*WHAT THE EXERCISE ASKS:*
Below are some entries. Repeat exactly the lines from the one with "Computed values" through the one with "Q: What does PBE0", and only those.
BEGIN RECORDS SUPPLIED
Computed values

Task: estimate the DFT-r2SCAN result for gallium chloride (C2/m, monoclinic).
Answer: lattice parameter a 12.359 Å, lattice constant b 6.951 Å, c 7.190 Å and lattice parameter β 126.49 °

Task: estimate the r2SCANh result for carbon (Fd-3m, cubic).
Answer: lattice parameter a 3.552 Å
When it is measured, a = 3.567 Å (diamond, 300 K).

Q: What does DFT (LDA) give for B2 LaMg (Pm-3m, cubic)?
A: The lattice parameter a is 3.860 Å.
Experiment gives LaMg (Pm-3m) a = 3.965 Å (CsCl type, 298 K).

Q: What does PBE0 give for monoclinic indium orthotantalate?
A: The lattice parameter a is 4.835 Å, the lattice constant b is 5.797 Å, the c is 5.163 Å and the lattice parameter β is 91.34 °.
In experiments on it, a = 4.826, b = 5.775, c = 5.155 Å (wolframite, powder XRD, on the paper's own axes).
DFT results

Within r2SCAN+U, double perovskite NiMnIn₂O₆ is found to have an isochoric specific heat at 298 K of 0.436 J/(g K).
END RECORDS SUPPLIED
BEGIN RECORDS SUPPLIED
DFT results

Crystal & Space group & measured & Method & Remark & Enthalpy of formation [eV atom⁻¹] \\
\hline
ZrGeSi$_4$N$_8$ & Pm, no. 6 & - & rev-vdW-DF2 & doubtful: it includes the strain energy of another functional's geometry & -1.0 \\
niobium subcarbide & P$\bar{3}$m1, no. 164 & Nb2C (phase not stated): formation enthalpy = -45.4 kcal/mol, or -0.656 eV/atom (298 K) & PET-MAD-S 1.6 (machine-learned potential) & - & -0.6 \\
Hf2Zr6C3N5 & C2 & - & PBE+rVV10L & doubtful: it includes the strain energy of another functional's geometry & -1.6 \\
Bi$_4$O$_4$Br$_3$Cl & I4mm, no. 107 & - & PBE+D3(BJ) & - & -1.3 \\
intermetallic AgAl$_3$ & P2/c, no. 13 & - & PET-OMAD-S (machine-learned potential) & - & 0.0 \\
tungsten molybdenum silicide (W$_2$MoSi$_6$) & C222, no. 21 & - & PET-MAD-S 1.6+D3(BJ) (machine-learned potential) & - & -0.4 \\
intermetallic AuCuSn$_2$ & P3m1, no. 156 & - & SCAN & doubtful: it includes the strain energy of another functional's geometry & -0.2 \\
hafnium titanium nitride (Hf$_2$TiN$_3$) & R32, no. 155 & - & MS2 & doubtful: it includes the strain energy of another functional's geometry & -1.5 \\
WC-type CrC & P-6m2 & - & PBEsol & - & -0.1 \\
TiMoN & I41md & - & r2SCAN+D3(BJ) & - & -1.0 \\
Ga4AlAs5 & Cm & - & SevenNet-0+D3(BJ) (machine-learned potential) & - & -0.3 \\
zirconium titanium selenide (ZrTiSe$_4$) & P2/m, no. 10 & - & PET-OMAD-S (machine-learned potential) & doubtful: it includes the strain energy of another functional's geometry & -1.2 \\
END RECORDS SUPPLIED
*EXERCISE RESULT:*
Computed values

Task: estimate the DFT-r2SCAN result for gallium chloride (C2/m, monoclinic).
Answer: lattice parameter a 12.359 Å, lattice constant b 6.951 Å, c 7.190 Å and lattice parameter β 126.49 °

Task: estimate the r2SCANh result for carbon (Fd-3m, cubic).
Answer: lattice parameter a 3.552 Å
When it is measured, a = 3.567 Å (diamond, 300 K).

Q: What does DFT (LDA) give for B2 LaMg (Pm-3m, cubic)?
A: The lattice parameter a is 3.860 Å.
Experiment gives LaMg (Pm-3m) a = 3.965 Å (CsCl type, 298 K).

Q: What does PBE0 give for monoclinic indium orthotantalate?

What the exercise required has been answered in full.